Linking Remote Sensing Data and Energy Balance Models for a Scalable Agriculture Insurance System for sub-Saharan Africa

Friday, 19 December 2014: 11:20 AM
Molly Elizabeth Brown1, Daniel E Osgood2, Jessica L McCarty3, Gregory J Husak4, Christopher Hain5 and Christopher S R Neigh1, (1)NASA Goddard Space Flight Center, Greenbelt, MD, United States, (2)Columbia University of New York, Center for Research on Environmental Decisions, Palisades, NY, United States, (3)Michigan Technological University, Michigan Tech Research Institute, Houghton, MI, United States, (4)University of California Santa Barbara, Department of Geography, Santa Barbara, CA, United States, (5)Earth System Science Interdisciplinary Center, COLLEGE PARK, MD, United States
One of the most immediate and obvious impacts of climate change is on the weather-sensitive agriculture sector. Both local and global impacts on production of food will have a negative effect on the ability of humanity to meet its growing food demands.
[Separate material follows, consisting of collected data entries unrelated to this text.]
## the reaction RuO(OH)* → RuO2* + H* on Ru(10-11)
optB88-vdW//rev-vdW-DF2 results
remark: the same calculation in rev-vdW-DF2 missed its lab check
activation barrier from the adsorbed reactant: 1.00 eV

## monoclinic HfO2 (P21/c), interstitial Co, net spin 1 μB at charge +2 and 2 μB at charge +1
HSE06 results
remark: a lower electronic state was found; such values missed their lab check
emission width at 0 K (electron capture at charge +2): 0.62 eV

## amorphous WO3 with 4.1 OH per nm² (a model of tungsten's native oxide), tricarbonyl(trimethylenemethane)ruthenium adsorbed on a full inhibitor layer of (dimethylamino)trimethylsilane (bound by SiMe3(NMe2) + H* → SiC3H9* + C2H7N; 2.7 per nm²), less one molecule per cell,, 1.46 nm² cell
transition-state theory on optB88-vdW//r2SCAN+rVV10 results
remark: not checked against measurements; one patch of a glass that a learned potential made; with estimated vibrations
Arrhenius activation energy of molecular desorption (250 °C): 0.82 eV
log10 of the rate constant of molecular desorption in s⁻¹ (150 °C): 7.7
log10 of the rate constant of molecular desorption in s⁻¹ (250 °C): 9.6
log10 of the rate constant of molecular desorption in s⁻¹ (350 °C): 10.9

## bare a-Al2O3, reaction Hf(NEtMe)4 → Hf(NEtMe)3* + NEtMe* (Hf(NEtMe)4 = tetrakis(ethylmethylamido)hafnium), slab cell with a surface area of 1.11 nm²
r2SCAN+rVV10 results
remark: not checked against measurements; one patch of a glass that a learned potential made
reaction energy (from the separated reactants to the adsorbed products): -3.34 eV

## fluorite AuAl2(110) roughened by 0.5 monolayer of its own atoms on random lattice sites, mean of 2 samples, 153 Å² surface cell
r²SCAN results
remark: not checked against measurements; the bare face reconstructs in this cell
fraction of reflected electrons that keep their in-plane wavevector: 0.31
fraction of electrons reflected into another band: 0.46

## V_O+2H complex in a-InGaZnO (In:Ga:Zn = 2:3:1), per-site values, averaged
HSE06 (relaxed in HSE06) results
remark: a learned potential made the glass; not checked against measurements; in r2SCAN it would probably ionise first at some sites
lowest single-hop barrier (charge 0, H moves among the metals): 1.03 eV

## alpha-GeTe (R3m), Re on Ge's site
r2SCAN+rVV10 with HSE06 band edges results
remark: a charge may not be stable; such peaks were too low in GaN; this method missed its lab check on levels
emission peak if radiative (electron capture at charge +1): 0.33 eV

## the gas-phase dissociative electron attachment e⁻ + MoO(OMe)2 → Mo(OMe)2 + O⁻
ωB97M-V//ωB97X-D3(BJ) results
remark: not checked against measurements; unsure, as CCSD(T) disagrees; a ground state's spin is unsure
thermochemical threshold energy at 0 K: 5.19 eV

Agriculture has become more risky, particularly for farmers in the most vulnerable and food insecure regions of the world such as East Africa. Smallholders and low-income farmers need better financial tools to reduce the risk to food security while enabling productivity increases to meet the needs of a growing population. This paper will describe a recently funded project that brings together climate science, economics, and remote sensing expertise to focus on providing a scalable and sensor-independent remote sensing based product that can be used in developing regional rainfed agriculture insurance programs around the world. We will focus our efforts in Ethiopia and Kenya in East Africa and in Senegal and Burkina Faso in West Africa, where there are active index insurance pilots that can test the effectiveness of our remote sensing-based approach for use in the agriculture insurance industry. The paper will present the overall program, explain links to the insurance industry, and present comparisons of the four remote sensing datasets used to identify drought: the CHIRPS 30-year rainfall data product, the GIMMS 30-year vegetation data product from AVHRR, the ESA soil moisture ECV-30 year soil moisture data product, and a MODIS Evapotranspiration (ET) 15-year dataset. A summary of next year’s plans for this project will be presented at the close of the presentation.